Chapter 1: The Nature and History of Climate

• Summer occurs because the Earth faces the sun for much more of the day than in winter. Such differences reach their extremes at the poles, which in mid-summer barely see darkness or light in mid-winter.
• Close to the Equator the length of the day remains almost constant. In fact, the Equator receives nearly two and a half times more sunlight during the course of the year than the poles.
• Weather shows considerable variation from day to day, let alone from year to year. Climatologists agree that the minimum period for finding the essence of climate is about 30 years and use a 30-year period to give a reference temperature with which their models must accord, before they can experiment with factors such as increasing greenhouse gas levels.
• However, even that time span may not be enough to cover the entire range of natural fluctuations that accompany climate.
• At times we can pinpoint the likely cause of short term climatic variation. A volcanic eruption like that in June 1991 of Mount Pinatubo in the Philippines, can send sun-reflecting particles and aerosols into the upper atmosphere, causing cooler summers for a year or more.
• Even more dramatic was the eruption in 1815 of Tamboro in the East Indies which blew such a thick veil of volcanic debris into the sky that the sun barely shone for weeks.

Climate and weather

• If climate reveals regular features that can be depended upon from one year to the next, the weather, by contrast, may seem irregular and even chaotic.
• The temperature shift, within a few hours, may be far greater than the average change in temperature that one would expect from the transition from an ice age to a warm interglacial period.

Climate and land

• For much of the several million years of human existence on the planet, men survived as hunter-gatherers following the movements of animals which chased the seasons.
• It was probably in pursuit of game that humans first crossed the Bering Straits into the North American continent some tens of thousands of years ago.
• Evidence suggests that horticulture and the domestication of animals took place only after the last ice age had come to an end.
• Farming made long term settlements possible but there was a double-edge to the weather.
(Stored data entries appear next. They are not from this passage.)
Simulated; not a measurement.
{"formula": "Na3Cr2TiTe6", "space_group": "C2/m", "property": "effective masses", "method": {"name": "r²SCAN+rVV10 without spin–orbit coupling or phonons, as the bare bands' conductivity masses, averaged over each edge's carriers at 300 K", "program": "The DFT code and BoltzTraP2 26.3.1", "known_error": "We have no test on magnets, whose masses depend strongly on the functional."}, "notes": ["A carrier's mass is the harmonic mean over directions.", "The distance to the next band is the least at one k-point, among the states within 0.1 eV of the edge.", "A density-of-states mass is that of one band with both spins which would hold as many carriers.", "The moments are held in their order, which a real crystal may have lost at 300 K. Another order, even of nearly the same energy, can halve or double a heavy mass.", "Coordinates of k are in the reciprocal axes of the conventional cell.", "The remaining notes are on the crystal's structure and ground state.", "r²SCAN+rVV10 can choose the wrong magnetic order, or give one to a crystal that really has none."], "caution": "Some of these results are doubtful; see the notes after them.", "values": {"electron_mass_mₑ": 1.4, "electron_masses_by_direction_mₑ": {"at 5° from c": 2.2, "across that direction": 1.2}, "electron_density_of_states_mass_mₑ": 2.9, "effective_density_of_conduction_states_at_300_K_per_cm3": 1.2e+20, "conduction_bottom_at": "near k = (0.57, 0, −0.5)", "distance_to_the_next_conduction_band_of_its_spin_eV": 0.1, "distance_to_the_conduction_bottom_of_the_other_spin_eV": 0.57, "hole_mass_mₑ": 0.94, "hole_masses_by_direction_mₑ": {"at 12° from a": 0.43, "along b": 1.9, "at 12° from the normal to the ab plane": 3.0}, "hole_density_of_states_mass_mₑ": 1.1, "effective_density_of_valence_states_at_300_K_per_cm3": 2.9e+19, "valence_top_at": "zone-boundary point k = (0, 1, 0)", "distance_to_the_next_valence_band_of_its_spin_eV": 0.4, "distance_to_the_valence_top_of_the_other_spin_eV": 0.29}, "structure": {"cell": {"a": 7.094, "b": 12.139, "c": 7.682, "beta": 107.63}, "sites": [["Na", "2a", 0, 0, 0], ["Na", "4g", 0, 0.3354, 0], ["Cr", "4h", 0, 0.1675, 0.5], ["Ti", "2d", 0, 0.5, 0.5], ["Te", "4i", 0.2274, 0, 0.7067], ["Te", "8j", 0.2403, 0.3304, 0.708]], "relaxed_in": "r²SCAN+rVV10", "starting_structure": "a calculated one from the Alexandria database"}, "ground_state": {"method": "r²SCAN+rVV10", "program": "dft", "energy_above_hull_meV_per_atom": 20, "magnetic_order": "ferromagnetic", "kind_of_order_is_decided_in_this_method": false}, "notes_on_the_results": {"notes": ["Spin–orbit coupling, which is left out, takes much of r²SCAN+rVV10's gap, so the real masses may be far from these, and even several times lighter.", "HSE06 puts the conduction bottom near k = (0, 0.51, 0), so the electrons' masses may differ from these.", "HSE06 puts the valence top at Γ, so the holes' masses may differ from these.", "The gap of these bands, 0.11 eV, is well under HSE06's, 0.53, but HSE06 can overstate the gaps of such compounds, so either may be the nearer.", "The real crystal may be a metal, without these band edges.", "The remaining notes are on the crystal's structure and ground state.", "The magnetic order is undecided, since the lowest states are too close to rank with confidence.", "The gap depends on the order: in r²SCAN+rVV10 and on the same k-points, another state, with opposed spins and no net moment, has a gap that is 0.14 eV wider.", "Calculated moments can open a gap as narrow as this crystal's in one that is really a metal, as r²SCAN's do in TaSe₂, though a real gap may also be wider."]}, "run_times": {"this_property": ["r²SCAN+rVV10 single point with band energies, 7 runs (12 atoms, 162 k-points, spin-polarised): from 15 s (bands at 55 k-points) to 3.3 min (bands at 320 k-points) on 16 vCPUs, summing to 7.2 min.", "BoltzTraP2, band interpolation and Boltzmann transport (12 atoms, 9 bands, 735 irreducible k-points): 36 s on 4 vCPUs (Intel Xeon).", "Together these used 2.0 vCPU-hours."]}}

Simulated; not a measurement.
{"formula": "CaLaMnNbO6", "space_group": "Pc", "property": "orbital make-up of the electronic states", "method": {"name": "r²SCAN+U (U = 1.7 eV on Mn), with Löwdin's projections of the states", "program": "our DFT code", "known_error": "In our tests on eleven compounds of Cr to Ni, VASP's U, which acts on other orbitals than our DFT code's, gave the d states 1 to 9 points more of the valence edge, in one made the lowest empty state another band's, and moved the d states' centre up by up to 0.4 eV and the anion's p down by up to 0.6 in the five where those were compared, while another choice of orbitals often changes a share by 10 to 60% of itself."}, "notes": ["Our DFT code projects the states on free atoms' orbitals, made orthogonal by Löwdin's method, and our own script averages over energy, so counts and shares are approximate.", "A shell's centre is the mean energy of the middle 80% of its filled states, over all its element's atoms, and its marks are the means around their 10% and 90% points. Its count includes its share of the bonds, so a formally empty shell has one too.", "What a shell has below the lowest energy that is counted, as in the 2s bands of N, O and F, is left out, so its count can be short.", "Energies are from the valence-band top, and states are counted down to −12 eV. A shell may have gaps between its marks, so its centre is a mean and needn't be a level. Weight in a distant band can pull a mark far out, and the centre too.", "The U lowers the filled states of the shell that it acts on and raises the empty ones, so these figures depend on its size.", "The shares of the highest filled and the lowest empty state are means over any states that are degenerate with them. Those within 0.3 eV can differ, since a flatter band nearby can outweigh that state.", "The rest of the states lies in shells that aren't named, such as most elements' outer s, or in no orbital, as between the atoms. Most metals' empty p shells aren't projected on, so their neighbours' counts and shares take in part of that weight.", "The empty d shell of Ca is projected on for the shares, and not for the counts.", "The d shells of Ca and La are wide enough to take in part of the neighbours' states, so their weight in the filled states can be too high.", "The f shell of La is empty in the free atom, so its count is mixed in from other states, and its weight in the filled states depends much on the projection.", "r²SCAN puts the empty f levels of La too low, so their share of the lowest empty states can be too high.", "The remaining notes are on the crystal's structure and ground state.", "In our tests on oxides of divalent Mn or Ni, the gap in r²SCAN with a U was mostly too narrow, by up to 1.8 eV.", "r²SCAN+U can choose the wrong magnetic order, or give one to a crystal that really has none."], "structure": {"cell": {"a": 5.579, "b": 5.761, "c": 9.724, "beta": 124.86}, "sites": [["Ca", "2a", 0, 0.1952, 0], ["La", "2a", 0.4706, 0.2987, 0.4962], ["Mn", "2a", 0.2329, 0.2492, 0.7487], ["Nb", "2a", 0.7317, 0.2468, 0.2466], ["O", "2a", 0.0685, 0.0539, 0.2978], ["O", "2a", 0.3947, 0.4363, 0.1996], ["O", "2a", 0.4872, 0.0363, 0.693], ["O", "2a", 0.5999, 0.2833, 0.0102], ["O", "2a", 0.8762, 0.21, 0.4873], ["O", "2a", 0.9758, 0.4663, 0.8058]], "relaxed_in": "r²SCAN+U (U = 1.7 eV on Mn)", "starting_structure": "a calculated one from the Materials Project"}, "values": {"filled_shells": {"La 5d": {"electrons_per_atom": 1.2, "centre_eV": -4.04, "lower_mark_eV": -5.5, "upper_mark_eV": -2.4}, "La 4f": {"electrons_per_atom": 0.2, "centre_eV": -3.01, "lower_mark_eV": -4.8, "upper_mark_eV": -1.8}, "Mn 3d": {"electrons_per_atom": 5.2, "centre_eV": -2.4, "lower_mark_eV": -4.9, "upper_mark_eV": -0.2}, "Nb 4d": {"electrons_per_atom": 2.5, "centre_eV": -4.9, "lower_mark_eV": -5.7, "upper_mark_eV": -3.1}, "O 2p": {"electrons_per_atom": 5.0, "centre_eV": -3.43, "lower_mark_eV": -5.3, "upper_mark_eV": -1.9}}, "shares_within_0.3_eV_of_the_valence_band_top_percent": {"Mn 3d": 52, "O 2p": 39, "Nb 4d": 3, "La 5d": 1, "the rest": 5}, "shares_within_0.3_eV_of_the_conduction_band_bottom_percent": {"Nb 4d": 58, "O 2p": 18, "La 4f": 6, "La 5d": 6, "Mn 3d": 4, "Ca 3d": 2, "the rest": 5}, "shares_of_the_highest_filled_state_percent": {"Mn 3d": 51, "O 2p": 42, "Nb 4d": 1, "La 5d": 1, "the rest": 5}, "shares_of_the_lowest_empty_state_percent": {"Nb 4d": 56, "O 2p": 16, "La 4f": 8, "Mn 3d": 8, "La 5d": 4, "Ca 3d": 2, "the rest": 6}}, "ground_state": {"method": "r²SCAN+U", "program": "our DFT code", "energy_above_hull_meV_per_atom": 0, "magnetic_order": "antiferromagnetic"}, "run_times": {"this_property": ["Our DFT code, r²SCAN+U single point with density of states, 2 runs (40 atoms, 45 k-points, 360-point k-mesh for the density of states, spin-polarised): 13 to 14 min each on 16 vCPUs (AMD EPYC).", "Of these, the runs added for the analysis of the shells (methods run: r²SCAN+U) used 3.3 vCPU-hours.", "Of these, the runs added for the analysis of the band edges (methods run: r²SCAN+U) used 3.6 vCPU-hours.", "A calculation may also rest on runs that weren't added for it."]}}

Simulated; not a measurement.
{"formula": "Zn2Mo3O8", "space_group": "P6_3mc", "property": "quasiparticle band gap", "method": {"name": "G₀W₀ from r²SCAN, without phonons or spin–orbit coupling, but for the values that name the coupling", "program": "dft", "known_error": "In our tests on 47 oxides of early transition metals, G₀W₀ from r²SCAN was nearly always too wide: by 0.3 eV on average against ten band gaps, and by 1.2 against 37 edges of absorption. With Ti, V or Cr that is probably partly because our basis is incomplete."}, "notes": ["For the gap with spin–orbit coupling, each band edge is moved as the coupling moves it in r²SCAN.", "Excitons absorb light below this gap: by some tens of meV in a covalent semiconductor, by up to several tenths of an eV in an oxide, and by 1 to 4 eV where molecular ions or separate groups, such as NO₂⁻ or VO₄³⁻, hold them.", "The DFT code gives the quasiparticle levels, and our own scripts extrapolate them in plane waves and k-points and interpolate them onto a denser mesh of k-points.", "Coordinates of k are in the reciprocal axes of the conventional cell.", "The remaining notes are on the crystal's structure and ground state.", "A U works against bonds between atoms of Mo or W, and favours moments in their place. There are such bonds in this crystal, whose energy above the hull may therefore be much too high, unless the competing phases have them too."], "structure": {"cell": {"a": 5.773, "c": 9.91}, "sites": [["Zn", "2b", "1/3", "2/3", 0], ["Zn", "2b", "1/3", "2/3", 0.4318], ["Mo", "6c", 0.1454, 0.8546, 0.6982], ["O", "2a", 0, 0, 0.0554], ["O", "2b", "1/3", "2/3", 0.8039], ["O", "6c", 0.1669, 0.8331, 0.3146], ["O", "6c", 0.4882, 0.5118, 0.5831]], "relaxed_in": "r²SCAN+U (U = 2.7 eV on Mo)", "starting_structure": "a measured one from the Crystallography Open Database"}, "values": {"band_gap_eV": 2.9, "gap_type": "indirect, but nearly direct", "valence_top_at": "near k = (0.4, 0.2, 0)", "conduction_bottom_at": "M", "least_direct_gap_eV": 2.93, "least_direct_gap_at": "M", "numerical_error_eV": 0.06, "quasiparticle_weight_at_valence_top": 0.76, "quasiparticle_weight_at_conduction_bottom": 0.74, "gap_between_the_same_states_in_r²SCAN_eV": 1.91, "gap_between_the_same_states_with_bare_exchange_eV": 9.6, "band_gap_with_spin_orbit_eV": 2.9, "least_direct_gap_with_spin_orbit_eV": 2.93}, "measured": ["Measured: band gap 1.9 eV.", "Measured: band gap 1.75 eV (polar hexagonal A2Mo3O8 (kamiokite type), single crystal, optical transmittance).", "Measured: smallest direct gap 1.9 eV (single crystal, photoelectrochemical photocurrent spectrum)."], "ground_state": {"method": "r²SCAN+U", "program": "dft", "energy_above_hull_meV_per_atom": 94, "band_gap_eV": 2.4, "magnetic_order": "none"}, "notes_on_the_results": {"notes": ["G₀W₀ starts from r²SCAN without the U, whose gap on this structure is 1.91 eV.", "At their nearest, the two edges' k-points lie 0.22 Å⁻¹ apart.", "Other k-points, in another valley or along a flat band, lie so near an edge in energy that whether the gap is direct is too close to tell. Taken at face value, the valence band is 0.02 eV lower at H than at a point near k = (0.4, 0.2, 0), and the conduction band is 0.02 eV higher at L than at M.", "On 24 k-points, with the screening and the empty bands cut off at 100 eV, G₀W₀'s gap is an unconverged 2.88 eV. Extrapolating the mesh, from 8 and 24 points, changes that by −0.02 eV. Extrapolating the basis, by runs with harder PAW files and cutoffs of up to 260 eV on a coarser mesh, and by a remainder that is fitted to higher cutoffs in small cells, changes it by +0.04 eV. An edge lies between the mesh's points, where the correction is interpolated. The numerical error is about ±0.06 eV, mostly from the basis.", "Spin–orbit coupling changes r²SCAN's gap by under 0.02 eV."]}, "run_times": {"this_property": ["G₀W₀@r²SCAN quasiparticle energies with their ground state, 4 runs (26 atoms): from 20 s (4 k-points, 764 bands, 100 eV screening cutoff) to 77 s (4 k-points, 1,507 bands, 165 eV screening cutoff) on 4 vCPUs (AMD EPYC), summing to 3.3 min.", "G₀W₀@r²SCAN quasiparticle energies with their ground state, 2 runs (26 atoms): 86 s (24 k-points, 764 bands, 100 eV screening cutoff) and 88 s (4 k-points, 2,853 bands, 260 eV screening cutoff) on 16 vCPUs.", "r²SCAN+U single point with band energies, 2 runs (26 atoms, 196 k-points): 35 s (bands at 4 k-points) and 49 s (bands at 3 k-points) on 4 vCPUs.", "r²SCAN single point, 2 runs (26 atoms): 19 s (48 k-points) and 20 s (196 k-points) on 4 vCPUs.", "r²SCAN single point with band energies (26 atoms, 48 k-points, bands at 50 k-points): 18 s on 16 vCPUs (AMD EPYC).", "r²SCAN single point with band energies, 2 runs (26 atoms, 48 k-points): 16 s (bands at 5 k-points) and 24 s (bands at 24 k-points) on 4 vCPUs.", "r²SCAN+SOC single point with band energies (26 atoms, 48 k-points, with a search for the band edges over many further k-points): 26 s on 16 vCPUs (Intel Xeon).", "Together these used 82 vCPU-minutes."]}}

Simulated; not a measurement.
{"formula": "C5H5CuIN3O", "space_group": "C2/c", "property": "orbital make-up of the electronic states", "method": {"name": "r²SCAN+rVV10, with Löwdin's projections of the states", "program": "our DFT code", "known_error": "In our tests on 61 crystals, our DFT code and VASP agreed within 0.05 eV on a centre and 1 point on a share nine times in ten, but another choice of orbitals often changes a share by 10 to 60% of itself, and typically moves a centre by 0.1 eV, or by 0.3 for an early metal's d and 0.7 for a metal's p."}, "notes": ["Our DFT code projects the states on free atoms' orbitals, made orthogonal by Löwdin's method, and our own script averages over energy, so counts and shares are approximate.", "A shell's centre is the mean energy of the middle 80% of its filled states, over all its element's atoms, and its marks are the means around their 10% and 90% points. Its count includes its share of the bonds, so a formally empty shell has one too.", "Energies are from the valence-band top, and states are counted down to −12 eV. A shell may have gaps between its marks, so its centre is a mean and needn't be a level. Weight in a distant band can pull a mark far out, and the centre too.", "The shares of the highest filled and the lowest empty state are means over any states that are degenerate with them. Those within 0.3 eV can differ, since a flatter band nearby can outweigh that state.", "The rest of the states lies in shells that aren't named, such as most elements' outer s, or in no orbital, as between the atoms. Most metals' empty p shells aren't projected on, so their neighbours' counts and shares take in part of that weight.", "These states are calculated without spin–orbit coupling, which would split I 5p.", "The remaining notes are on the crystal's structure and ground state.", "r²SCAN binds monovalent Cu in halides too weakly against divalent Cu and the metal, by 0.3 to 0.5 eV for each Cu atom in our tests against measurement. So it makes the real CuCl, CuBr and CuI unstable, and halides with less Cu too stable.", "r²SCAN+rVV10 puts Cu's and Ag's filled d levels too high, so such a compound's gap is typically 0.6 to 1.1 eV too narrow, and can close."], "caution": "Some of these results are doubtful; see the notes after them.", "values": {"filled_shells": {"Cu 3d": {"electrons_per_atom": 9.8, "centre_eV": -1.7, "lower_mark_eV": -3.6, "upper_mark_eV": -0.6}, "C 2p": {"electrons_per_atom": 2.3, "centre_eV": -7.14, "lower_mark_eV": -10.4, "upper_mark_eV": -3.4}, "O 2p": {"electrons_per_atom": 4.7, "centre_eV": -4.7, "lower_mark_eV": -8.3, "upper_mark_eV": -2.6}, "N 2p": {"electrons_per_atom": 3.5, "centre_eV": -6.47, "lower_mark_eV": -10.6, "upper_mark_eV": -2.9}, "H 1s": {"electrons_per_atom": 0.6, "centre_eV": -8.3, "lower_mark_eV": -10.9, "upper_mark_eV": -5.5}, "I 5p": {"electrons_per_atom": 5.5, "centre_eV": -3.14, "lower_mark_eV": -4.9, "upper_mark_eV": -0.7}}, "shares_within_0.3_eV_of_the_valence_band_top_percent": {"I 5p": 49, "Cu 3d": 46, "N 2p": 1, "C 2p": 1, "the rest": 2}, "shares_within_0.3_eV_of_the_conduction_band_bottom_percent": {"N 2p": 49, "C 2p": 39, "O 2p": 4, "Cu 3d": 3, "I 5p": 1, "the rest": 4}, "shares_of_the_highest_filled_state_percent": {"I 5p": 55, "Cu 3d": 42, "C 2p": 1, "N 2p": 1, "the rest": 1}, "shares_of_the_lowest_empty_state_percent": {"N 2p": 48, "C 2p": 38, "O 2p": 6, "Cu 3d": 3, "the rest": 5}}, "structure": {"cell": {"a": 29.19, "b": 3.965, "c": 14.277, "beta": 110.74}, "sites": [["Cu", "8f", 0.2314, 0.1709, 0.2889], ["C", "8f", 0.0467, 0.259, 0.6211], ["C", "8f", 0.0819, 0.0797, 0.7099], ["C", "8f", 0.101, 0.1863, 0.3598], ["C", "8f", 0.1293, 0.0313, 0.712], ["C", "8f", 0.1483, 0.2429, 0.3616], ["O", "8f", 0.0627, 0.4007, 0.5615], ["N", "8f", -0.0003, 0.2539, 0.6118], ["N", "8f", 0.0673, 0.0287, 0.2836], ["N", "8f", 0.1626, 0.134, 0.2873], ["H", "8f", 0.0117, 0.1336, 0.8376], ["H", "8f", 0.0249, 0.3705, 0.9495], ["H", "8f", 0.0903, 0.2693, 0.4217], ["H", "8f", 0.1403, 0.1238, 0.6518], ["H", "8f", 0.1751, 0.3772, 0.4227], ["I", "8f", 0.2204, 0.1664, 0.0998]], "relaxed_in": "r²SCAN+rVV10", "starting_structure": "a measured one from the Crystallography Open Database"}, "ground_state": {"method": "r²SCAN+rVV10", "program": "our DFT code", "energy_above_hull_meV_per_atom": 188, "magnetic_order": "none"}, "notes_on_the_results": {"notes": ["What a shell has below the lowest energy that is counted, as in the 2s bands of N, O and F, is left out, so its count can be short. That limit may run through a band here, so the marks and centres of C 2p, N 2p and H 1s may depend on it."]}, "run_times": {"this_property": ["Our DFT code, r²SCAN+rVV10 single point with density of states (64 atoms, 192 k-points, 980-point k-mesh for the density of states): 10 min on 16 vCPUs (AMD EPYC)."]}}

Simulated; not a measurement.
{"material": "amorphous Ge₉Sb₉Te₅₀.₈Se₃₁.₂", "family": "chalcogenide glasses", "design": {"Ge": 9, "As": 0, "Sb": 9, "Si": 0, "Ga": 0, "chalcogens": {"Te": 62, "Se": 38}}, "nominal_atomic_percent": {"Ge": 9, "Sb": 9, "Te": 50.84, "Se": 31.16}, "method": "One small cell of this glass, which a learned potential quenched from the melt. r²SCAN-D3 in the DFT code relaxed the atoms without spin, in a cell whose volume the potential had set, and HSE06 was run on the result. A gap lies between a cell's highest filled and lowest empty levels at Γ. The gap without tail states leaves about four orbitals per hundred atoms out of each band. The formation energy is from the elements' crystals, with no correction. The quench is many orders of magnitude faster than any real melt's, and the glass has no hydrogen or pores, so a deposited film may be denser or lighter. This composition may crystallise or unmix when it is really melted. In tests r²SCAN-D3 lowered the potential's resting cells by 20 to 75 meV/atom, so the potential's structures are approximate.", "check_against_measurements": "None of these values has been checked against measurements.", "atoms_in_the_cell": {"Ge": 7, "Sb": 8, "Se": 25, "Te": 41}, "shows_crystalline_order": false, "formation_energy_ev_per_atom": -0.009, "r2scan_gap_ev": 0.536, "r2scan_gap_without_tail_states_ev": 1.081, "hse06_gap_ev": 0.828, "hse06_gap_without_tail_states_ev": 1.442, "relaxation": {"converged": true, "steps": 25, "energy_change_ev": -3.443, "largest_force_left_ev_per_angstrom": 0.048}, "structure_from_the_learned_potential": {"cubic_cell_side_angstrom": 14.052, "positions_angstrom": {"Ge": [[9.097, 7.86, 5.26], [9.073, 12.316, 2.136], [5.377, 1.695, 10.999], [5.444, 8.496, 7.315], [6.067, 3.563, 0.096], [7.246, 0.152, 13.747], [6.399, 6.208, 5.1]], "Sb": [[1.371, 1.603, 3.96], [1.683, 12.466, 13.427], [0.604, 11.808, 8.772], [0.513, 3.57, 8.588], [6.783, 10.464, 4.464], [7.742, 10.41, 13.213], [10.189, 0.623, 9.46], [9.17, 11.199, 8.852]], "Se": [[8.621, 10.033, 1.768], [7.433, 4.225, 9.463], [0.489, 13.129, 3.362], [13.327, 1.888, 11.938], [4.306, 3.087, 12.597], [9.455, 13.348, 0.025], [7.99, 4.659, 13.254], [5.785, 12.39, 13.948], [7.87, 7.015, 3.398], [9.633, 8.471, 12.41], [5.428, 3.077, 9.04], [13.157, 12.958, 13.506], [0.4, 5.511, 5.274], [2.039, 10.099, 7.419], [2.678, 6.392, 10.333], [11.226, 6.822, 5.32], [7.593, 1.109, 11.597], [6.943, 1.774, 1.405], [7.583, 7.099, 7.112], [10.516, 12.404, 10.711], [5.829, 10.812, 6.921], [9.227, 10.204, 5.392], [1.876, 0.041, 11.388], [12.168, 0.432, 7.698], [1.635, 2.109, 1.353]], "Te": [[11.766, 4.055, 8.382], [4.168, 13.463, 10.472], [4.827, 4.956, 1.916], [12.331, 10.594, 13.998], [4.112, 0.715, 4.067], [4.173, 0.285, 6.867], [2.187, 7.958, 1.856], [11.456, 2.192, 1.279], [12.316, 11.96, 7.151], [3.497, 0.432, 0.959], [0.864, 9.729, 5.174], [11.573, 5.796, 10.51], [2.004, 9.928, 11.978], [5.798, 8.352, 13.59], [13.74, 5.984, 2.331], [4.339, 9.804, 1.43], [12.231, 2.92, 4.935], [8.588, 3.245, 6.507], [11.284, 12.757, 3.42], [1.476, 0.495, 7.088], [7.175, 13.169, 3.728], [8.134, 13.669, 7.843], [11.215, 4.553, 2.786], [6.262, 3.604, 5.06], [10.377, 7.204, 0.423], [2.548, 4.278, 4.806], [12.444, 10.311, 2.678], [4.116, 7.467, 5.313], [1.393, 6.205, 8.081], [12.986, 6.658, 13.754], [4.561, 8.196, 9.781], [3.0, 5.967, 0.103], [12.287, 8.447, 7.04], [10.573, 8.108, 9.2], [0.791, 3.896, 11.37], [6.82, 10.575, 10.31], [6.843, 5.965, 11.362], [11.184, 3.053, 12.737], [9.891, 1.428, 4.771], [2.46, 11.615, 3.825], [13.723, 9.736, 10.583]]}}, "structure_relaxed_by_dft": {"cubic_cell_side_angstrom": 14.052, "positions_angstrom": {"Ge": [[9.333, 7.898, 5.054], [9.093, 12.521, 2.163], [5.309, 1.713, 11.053], [5.721, 8.544, 6.908], [5.905, 3.527, 0.169], [7.341, 0.217, 13.697], [6.707, 6.003, 4.843]], "Sb": [[1.119, 1.391, 4.265], [1.621, 12.48, 13.312], [0.112, 11.933, 9.013], [0.468, 4.161, 8.394], [6.886, 10.223, 3.918], [7.983, 10.409, 13.181], [10.018, 0.658, 9.097], [8.968, 11.234, 8.462]], "Se": [[8.968, 10.216, 1.631], [7.234, 4.355, 9.585], [0.12, 12.43, 3.353], [13.275, 1.976, 11.829], [4.146, 2.988, 12.704], [9.604, 13.724, 0.151], [7.733, 4.782, 13.417], [6.082, 12.3, 13.643], [8.254, 6.862, 3.198], [9.536, 7.669, 12.996], [5.42, 2.903, 8.985], [13.195, 13.023, 13.73], [0.473, 5.132, 5.658], [2.016, 10.384, 8.101], [2.492, 6.817, 10.83], [11.463, 7.011, 5.449], [7.574, 1.286, 11.6], [6.611, 1.636, 1.41], [7.829, 7.03, 6.807], [10.144, 12.478, 10.435], [5.767, 10.798, 6.29], [9.298, 10.212, 5.133], [1.712, 0.15, 11.345], [12.048, 0.324, 7.427], [1.544, 1.838, 1.66]], "Te": [[11.686, 4.371, 8.478], [4.06, 13.455, 10.697], [4.599, 4.709, 2.113], [12.67, 10.529, 14.017], [4.09, 0.877, 4.771], [3.967, 0.07, 7.504], [2.288, 8.388, 1.919], [10.67, 2.778, 0.936], [12.098, 11.764, 7.08], [3.06, 13.882, 1.255], [1.522, 9.491, 5.766], [10.862, 5.89, 10.677], [1.853, 9.21, 11.666], [5.811, 8.622, 13.611], [0.28, 5.426, 1.566], [4.367, 10.218, 1.418], [12.759, 3.349, 4.836], [9.0, 3.063, 6.141], [11.074, 13.088, 3.776], [1.177, 0.416, 7.664], [6.91, 13.009, 3.494], [8.043, 13.668, 7.392], [11.584, 5.044, 2.44], [6.465, 3.427, 5.146], [11.282, 7.602, 0.725], [2.731, 3.422, 5.306], [12.555, 10.497, 2.867], [4.407, 7.193, 5.101], [1.668, 6.695, 8.416], [13.254, 5.986, 13.058], [5.258, 8.532, 9.471], [3.077, 6.296, 0.355], [12.262, 8.435, 7.508], [10.203, 8.268, 9.319], [0.729, 4.08, 11.492], [6.576, 10.861, 10.104], [6.624, 5.995, 11.448], [10.934, 2.829, 12.22], [10.151, 1.747, 3.954], [2.4, 11.435, 3.974], [13.296, 9.439, 10.91]]}}, "run_times": ["a learned potential's quench at 0.5 K/ps in LAMMPS, 4 melts to a run, 4 runs (398 to 401 atoms): 5,996 to 6,109 s each on 4 vCPUs (AMD EPYC).", "a learned potential's quench of 6 small cells in LAMMPS (81 atoms): 215 s on 4 vCPUs (AMD EPYC).", "r²SCAN-D3 relaxation, 6 runs (78 to 81 atoms): 276 to 1,101 s each on 16 vCPUs (AMD EPYC).", "r²SCAN-D3 single point, 6 runs (78 to 81 atoms): 10 to 29 s each on 16 vCPUs (AMD EPYC, Intel Xeon).", "HSE06 single point, 6 runs (78 to 81 atoms): 33 to 75 s each on 16 vCPUs (AMD EPYC, Intel Xeon)."]}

On the one hand, settlement enabled the storage of surplus produce, so that winters could be faced without having to move away.
• On the other hand, poor weather during the growing or harvesting season, could lead to disastrous famines and the collapse of civilizations.

Climate and our past

• Some 40 years ago, the Israeli botanist, Michael Evenari, discovered how the Nabateans managed to grow crops in the Negev desert in the centuries before Christ. Channels formed a system to collect the run-off from flash floods, and a mere few millimeters of rainfall would provide sufficient water for crops that could sustain surrounding settlements.
• Using Nabatean techniques, Michael Evenari has transformed parts of the desert into productive horticultural plots that now sustain almonds, wheat, barley and a host of other crops.
• Prehistoric cave paintings offer a glimpse of what the climate may have been like as long as 40,000 years ago. We have evidence from fossilized seeds and vegetation that the climate over much of the planet was much drier than today.
• The ice, sometimes more than 30m thick, forced the land mass down; nevertheless, the sea level was still about 100 metres lower than it is today.

Better times

• One way we know that climate has shifted is by what we can grow. The climate improved in what has been called the Medieval Optimum which lasted from 900 to 1250, and which was probably, on average, one degree Centigrade warmer than today.
• Wine production flourished in the south of England. Those times saw the construction of magnificent medieval cathedrals all over Europe. The good harvests of the time and overall prosperity meant that high culture could be afforded.